Saturday, May 13, 2006

The Impossible Theatre

It's true. Theatre is always in crisis. We cycle.

"For some young artists there is wish-fulfillment in what we trust is only a fantasy. God is dead! says Nietzsche--and to look at their canvases or their sculpture, you feel them celebrating the triumph of Vegetation. When, as I do, you feel like punching them in the face on behalf of civilization, you are stopped by the fact that such art--the collage, the frottage, the sound blocks, the combine-painting, the Happenings, the whole iconography of feces, fetus, and demolition--is among the most formidable we have. The arms of Venus are mutilated still.

But in the American theater you'd barely know it, except by default."
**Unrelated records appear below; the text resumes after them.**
First-principles data

[DFT-PBEsol] hexagonal CaYPt4Sn2 (P-6m2), (11-20) slab, 11.3-Å-thick slab: near-Fermi-level density of states (DOS, window half-width ≈ 0.2 eV) = 0.530 states/eV per atom
[DFT-r2SCAN] orthorhombic SnGe3 (Imm2), (110) slab, 11.9-Å-thick slab passivated with hydrogen: electron affinity (EA) = 3.8 eV
[M06-SX] monoclinic Hf2TiGeO8 (P2/m), neutral oxygen vacancy defect (VO) (next to 1 Hf and 2 Ti), calculated in a cell of 24 atoms: theoretical largest E_g near the Fermi energy = 2.869 eV, theoretical highest occupied to lowest unoccupied eigenvalue gap = 0.926 eV, total magnetic moment per cell = 2 μB, maximum spin magnetic moment on a single atom = 0.625 μB
[DFT-HSE06] rhombohedral La2AsSb (R-3m), substitutional selenium impurity at the arsenic site (SeAs), on 1 of 7 sublattice sites (remark: doubtful: the average over energy may be far from the value at the Fermi level itself, and can even change the other way): near-Fermi-level density of states (DOS, window half-width ≈ 0.4 eV) = 0.127 states/eV per atom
Calculated properties

| compound | symmetry | functional | result |
|---|---|---|---|
| P2Se | Pm, #6 | HSE06 | calculated electronic band gap 1.41 eV |
| Ru4Al3Si | R-3m | r2SCAN | volume-normalized absorption cross section of a small nanosphere in water (400–700 nm) 21 μm²/μm³; volume-normalized absorption cross section of a small nanosphere in water (700–1350 nm) 7.5 μm²/μm³ |
| Ta3WS8 | Imm2, #44 | r2SCAN+rVV10 | 5d orbital population per Ta atom (occupied states) 3.8; 5d orbital population per W atom (occupied states) 4.8; 3p orbital population per S atom (occupied states) 4.4; sulfur 3p band centre (filled states only, Fermi level at zero) -3.34 eV |
| LaAuGa3 | I-4m2 | r2SCAN | Drude plasma energy ħΩ_p 4.58 eV; root-mean-square Fermi velocity 7.70 ×10⁵ m/s; electrical resistivity times electron MFP 19.0 ×10⁻¹⁶ Ω m²; ωp,min 3.77 eV; largest intraband plasma frequency 4.94 eV; product of resistivity and electron mean free path along the most favourable axis 17.8 ×10⁻¹⁶ Ω m² |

Q: What does r2SCAN+rVV10 give for HgC12N6H8Br2 (P-1, #2)?
A: The average Bader charge of Hg is 0.85 e, the average Bader charge of C is 0.35 e, the average Bader charge of N is -0.82 e, the average Bader charge of H is 0.10 e and the average Bader charge of Br is -0.47 e.

Q: What does DFT (r2SCAN) give for CsRb2CdF6 (P-1, #2)?
A: The Curie point temperature is 60 K, the T_MFA is 387 K, the Curie–Weiss temperature is 376 K and the spin-wave bandwidth is 2020 meV.

Q: What does DFT (r2SCAN) give for Ca2YNi4Ga2 (C2/m, #12)?
A: The B_0 is 79 GPa.

Q: What does DFT (r2SCAN) give for LaNiCu (P-6m2)?
A: The rigidity modulus is 14.6 GPa, the E is 41.4 GPa, the negative ratio of transverse to axial strain is 0.42, the density ρ is 7.29 g/cm³, the bulk modulus (K) is 79.8 GPa and the universal anisotropy index A^U is 1.3.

crystal; space group; system; method; remark; result; expt.
Pt-Co-Al compound Pt2CoAl; P4/mmm, #123; -; r2SCAN meta-GGA; -; "density of states within about 0.2 eV of the Fermi level 0.461 states/eV per atom; mean Fermi velocity 3.530 10⁵ m/s; spin polarisation near the Fermi level -55.99 %; largest spin moment on one atom 2.000 μB"; -
titanium sulfide (TiS); P6_3/mmc, #194; under uniaxial strain of -3.6% in the [1-100] direction; DFT-LDA; -; "density of states within about 0.2 eV of the Fermi level 0.449 states/eV per atom; mean Fermi velocity 2.908 10⁵ m/s; energy relative to the unstrained cell 10.90 meV/atom; uniaxial stress, positive in tension -7.327 GPa"; -
barium magnesium gallium silicide (BaMg4Ga2Si); P4/mmm, #123; -; DFT (PBEsol); -; "density of states within about 0.2 eV of the Fermi level 0.337 states/eV per atom; shear modulus (Hill average) 33.80 GPa; Young's modulus (Hill average) 81.53 GPa; elastic constant C11 84.45 GPa; elastic constant C12 29.05 GPa; elastic constant C13 25.25 GPa"; -
molybdenum cobalt silicide (Mo4CoSi); I422, #97; -; GAM; -; density of states within about 0.2 eV of the Fermi level 0.980 states/eV per atom; -
MgTaCu2; Fm-3m; -; BEEF-vdW; -; "density of states within about 0.2 eV of the Fermi level 0.514 states/eV per atom; mean Fermi velocity 4.668 10⁵ m/s; shear modulus (Hill average) 57.87 GPa; Young's modulus (Hill average) 150.3 GPa; elastic constant C11 167.3 GPa; elastic constant C12 103.0 GPa"; -
Sc-Cu-Ga compound ScCu4Ga; Cmmm, #65; in the unit cell of YCu4Ga; r2SCAN+SOC; -; density of states within about 0.2 eV of the Fermi level 0.502 states/eV per atom; -
Y-Au-Ga compound YAu2Ga3; P6/mmm, #191; in the unit cell of YRh2Ga3; AM05; -; density of states within about 0.2 eV of the Fermi level 0.269 states/eV per atom; -
L12 FePt3; Pm-3m; +1.6% biaxial strain in the (001) plane; r2SCAN+rVV10; not the ground state; "density of states within about 0.2 eV of the Fermi level 0.744 states/eV per atom; mean Fermi velocity 4.193 10⁵ m/s; spin polarisation near the Fermi level -27.13 %; largest spin moment on one atom 3.524 μB"; unstrained FePt3 (Pm-3m): ordered moment 3.3 μB (for Fe)
niobium germanide (Nb5Ge); Cmmm, #65; -; SCAN+rVV10; -; density of states within about 0.2 eV of the Fermi level 0.758 states/eV per atom; -
RhCaGeSi2; I4mm, #107; -; HSEsol; -; "density of states within about 0.2 eV of the Fermi level 0.300 states/eV per atom; elastic constant C11 95.96 GPa; elastic constant C12 133.2 GPa; elastic constant C13 94.17 GPa; elastic constant C33 185.5 GPa; elastic constant C44 42.87 GPa"; -
Cu; Fm-3m; +2% uniaxial strain along [110]; WC; -; "density of states within about 0.2 eV of the Fermi level 0.301 states/eV per atom; mean Fermi velocity 10.84 10⁵ m/s; Drude plasma energy (mean over directions) 9.005 eV; resistivity times mean free path, ρλ (mean over directions) 6.601 10⁻¹⁶ Ω m²"; unstrained Cu (Fm-3m): plasma energy 8.76 eV (Drude fit to optical data)
vanadium niobium germanide (VNbGe4); C2/m, #12; -; r2SCAN meta-GGA; -; density of states within about 0.2 eV of the Fermi level 0.359 states/eV per atom; -
Cu-Ag-Zn compound Cu2AgZn; P4/mmm, #123; in the unit cell of Pd2AgZn; HSE03; -; "density of states within about 0.2 eV of the Fermi level 0.289 states/eV per atom; mean Fermi velocity 10.55 10⁵ m/s"; -
Fe-Al compound FeAl; Imma, #74; at 2 GPa; DFT-LDA; -; "density of states within about 0.2 eV of the Fermi level 0.709 states/eV per atom; mean Fermi velocity 3.219 10⁵ m/s; spin polarisation near the Fermi level -50.73 %; largest spin moment on one atom 2.077 μB"; FeAl (Pm-3m) at ambient pressure: ordered moment 0 μB (for Fe)
Ga2Ni2RuCuV2; C222, #21; -; HISS; doubtful: it relaxed to a cell whose proportions differ from the given one's by over 8%; density of states within about 0.2 eV of the Fermi level 0.386 states/eV per atom; -
Ru2CoAl4; R-3m; -; DFT-LDA; -; density of states within about 0.2 eV of the Fermi level 0.498 states/eV per atom; -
Calculated properties

We ran HSE06 on interstitial chlorine diffusion in AlN (path: the lowest for long-range travel, charge +1) (remark: not checked against measurements) and found that its migration barrier is 1.57 eV, its ΔVm (> 0 if the migration barrier rises under compression) is 1.5 Å³, its slope of migration energy vs. tensile biaxial strain in the (001) plane is -259 meV/%, its lowest (signed) strain coefficient of the migration energy among orientations, under uniaxial tension along [100] is -124 meV/% and its largest (most positive) strain coefficient of the migration energy among orientations, under uniaxial tension along [100] is -29 meV/%.
When Zn migration by the interstitial mechanism in NiSi in Pnma (axes b < a < c) is calculated with RPBE on r²SCAN geometries (remark: not checked against measurements), the diffusion barrier along [010] is 1.27 eV, the migration energy in the (100) plane is 1.45 eV, the barrier to long-range 3D migration is 1.66 eV and the dissolution energy of Zn at the rate-limiting saddle point (reference: bulk zinc) is 3.51 eV.
We ran RPBE on the Al adatom on Al-terminated D022 Al3Ti(110) (ideal cut, lowest-energy termination) (remark: the same calculation in r2SCAN missed its lab check on pure metals' adatoms; uses lower magnetic states in which it wasn't relaxed) and found that its activation energy for migration along [1̄10] is 0.53 eV, its diffusion activation energy parallel to [1̄10], including the defect formation energy, for the stoichiometric crystal at 300 °C is 0.73 eV, its migration barrier across [1̄10] is 0.90 eV and its Ea of diffusion ⊥ [1̄10], formation energy included, stoichiometric crystal at 300 °C is 1.10 eV.
We ran PBEsol on r²SCAN geometries on cobalt diffusion by exchange with a vacancy in cubic TiN in Fm3̄m, cubic (on N's site, paired with a vacancy of N) (remark: not checked against measurements; activation energies built on it missed their lab check) and found that its barrier to long-range 3D migration is 2.55 eV and its highest saddle-point energy for solute jumps, relative to the most stable solute–vacancy pair is 1.01 eV.
When diffusion of the interstitial H in bulk θ-CuAl2 is calculated with PBEsol (remark: not checked against measurements), the migration energy is 0.01 eV.
When the tantalum vacancy at the silicon-terminated (211) face of Ta₂Si in the CuAl₂ structure (ideal cut) is calculated with r²SCAN (remark: this method missed its lab check on pure metals' adatoms; may include the magnetism of the slab's underside; uses lower magnetic states in which it wasn't relaxed; another, rearranged cut of this plane is lower; this ideal face wouldn't be stable in equilibrium), the activation energy for migration along [1̄11] is 1.80 eV and the migration barrier across [1̄11] is 3.26 eV.
When sodium diffusion by exchange with a vacancy in cubic Ta in Im3̄m, cubic (on Ta's site, paired with a vacancy of Ta) is calculated with r²SCAN (remark: not checked against measurements), the barrier to long-range 3D migration is 0.84 eV, the highest saddle-point energy for solute jumps, relative to the most stable solute–vacancy pair is 0.17 eV and the impurity–vacancy binding energy (positive if attractive) is 0.53 eV.
We ran RPBE on the aluminum–vacancy pair moving on the tungsten sublattice in W (path: the lowest for long-range travel) and found that its migration barrier is 1.88 eV.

"...As for the theater, where we have so long settled for next to nothing, it would seem the best way to start a revolution in the consciousness of modern man is to do what you can to start a revolution in the consciousness of people whose ears you may have. I am speaking not merely of readers, of audiences, but primarily of workers, those who must do the job. In the profession itself the human waste is incredible, as are the self-delusions, the dodges, the exacerbations of the rat race."

(Herbert Blau, 1964)

This is why we will continue to read Boal, Artaud, and Brook. It is a revolution that must not have an ending.

1 Comments:

Anonymous Anonymous said...

But you're right about the cycles. The problem is that so many of the people you mention have been so marginalized, academicized, that artists who follow these theorists turn forever inside and never turn it out to the world again. The career is the pool into which Narcissus falls, these days, falling inward to the self instead of outwards where they might confront and commune with the Other. The revolt is always against the quotidian world, which we will always have with us, and which constitutes our unrecognized suffering.